The Entertainment Software Association has a tough fight on its hands as it prepares to argue the unconstitutionality of California's violent games law before the US Supreme Court. Luckily for it, the game industry's largest representative body is receiving substantial support from across a variety of entertainment industries and commerce bodies.
On Friday, the Comic Book Legal Defense Fund sparked a flurry of "friend of the court" amicus brief filings in the case of Schwarzenegger vs. the Entertainment Merchants Association, supporting the ESA's position. With the amicus brief deadline expiring over the weekend, the ESA announced today that 182 "First Amendment experts, national organizations, non-profits, associations, researchers, and social-science experts" have filed similar briefs with the Supreme Court.

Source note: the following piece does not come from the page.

Computed values

crystal, symmetry, functional, result
Cu2 Hg1 Se4 Ti1, I-42m, r2SCAN, density 6.138 g/cc; mean nearest-neighbour (NN) spacing 2.449 Å; lattice parameter a 5.760 Å; c 11.28 Å; ⟨d⟩ from the Ti site to its 4 NNs 2.420 Å
Cs1 Cu1 Se2 Zn1, Cmme, HSE06, density 4.897 g/cc; mean nearest-neighbour (NN) spacing 2.611 Å; lattice parameter a 6.323 Å; b-axis lattice constant 14.31 Å; c 6.290 Å; ⟨d⟩ from the Zn site to its 4 NNs 2.510 Å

"The depth, diversity, and high quality of briefs submitted strengthens our position before the Court," ESA president and CEO Michael Gallagher said in a statement. "These briefs are rooted in virtually every form of expression, commerce, social science, and constitutional jurisprudence imaginable. It is our hope that the Court will uphold an unbroken chain of lower court rulings that affirm video games' First Amendment protections, the rights of consumers' access to speech, and that parents--not government--are the best arbiters in determining what is right for their children."
The ESA lists 30 separate amicus briefs as having been filed in support of its efforts, including a number of publishers like id Software, Activision Blizzard, and Microsoft. According to the ESA, the filed amicus briefs echo the points already outlined by the gaming organization in its own filing, which was submitted to the Supreme Court on September 10.
Eighty-two members of the scientific and scholastic community also argued on behalf of the ESA, saying, "the studies [relied upon by the state] are of no help to California…because they document neither a causal connection nor a correlation between the playing of violent video games and violent, aggressive, or antisocial behavior." The briefs also note that California "ignore[d] a weighty body of scholarship, undertaken with established and reliable scientific methodologies, debunking the claim that the video games California seeks to regulate have harmful effects on minors."
The United States Chamber of Commerce also offered its two cents, stating, "California's law fails strict scrutiny because a ban on the sale or rental of violent video games to minors is not the least restrictive alternative to protecting them from age-inappropriate media content. Industry self-regulation is a highly effective and less restrictive alternative."
The Motion Picture Association of America's brief noted that, were the Ninth Circuit Court of Appeal's decision overturned, it would have a "chilling effect" on the movie business. "[S]tate and local governments could attempt to impose similar restrictions on depictions of violence in other media, including motion pictures. Such restrictions would have an obvious chilling effect, particularly given the inherent amorphousness of restrictions of that type and the potential for a patchwork of nationwide regulation."
The ESA also received support from the Attorneys General for Rhode Island, Arkansas, Georgia, Nebraska, North Dakota, Oklahoma, Puerto Rico, South Carolina, Utah, and Washington State. This group argued that the "quick fixes such as the California Statute cause more practical and constitutional problems, in expanding unneeded regulatory activity and hindering law enforcement, than they solve."
Notably, Oklahoma passed its own version of violent video game legislation in 2006. However, the law, which classified violent games in the same category as pornography, was ruled unconstitutional in 2007.
A full list and reproductions of the amicus briefs can be found on the ESA's Web site. Oral arguments in the matter are expected to commence on November 2. At issue in the case is California Assembly Bill 1179, which was signed into law by Governor Arnold Schwarzenegger in 2005 but challenged in court before it could take effect.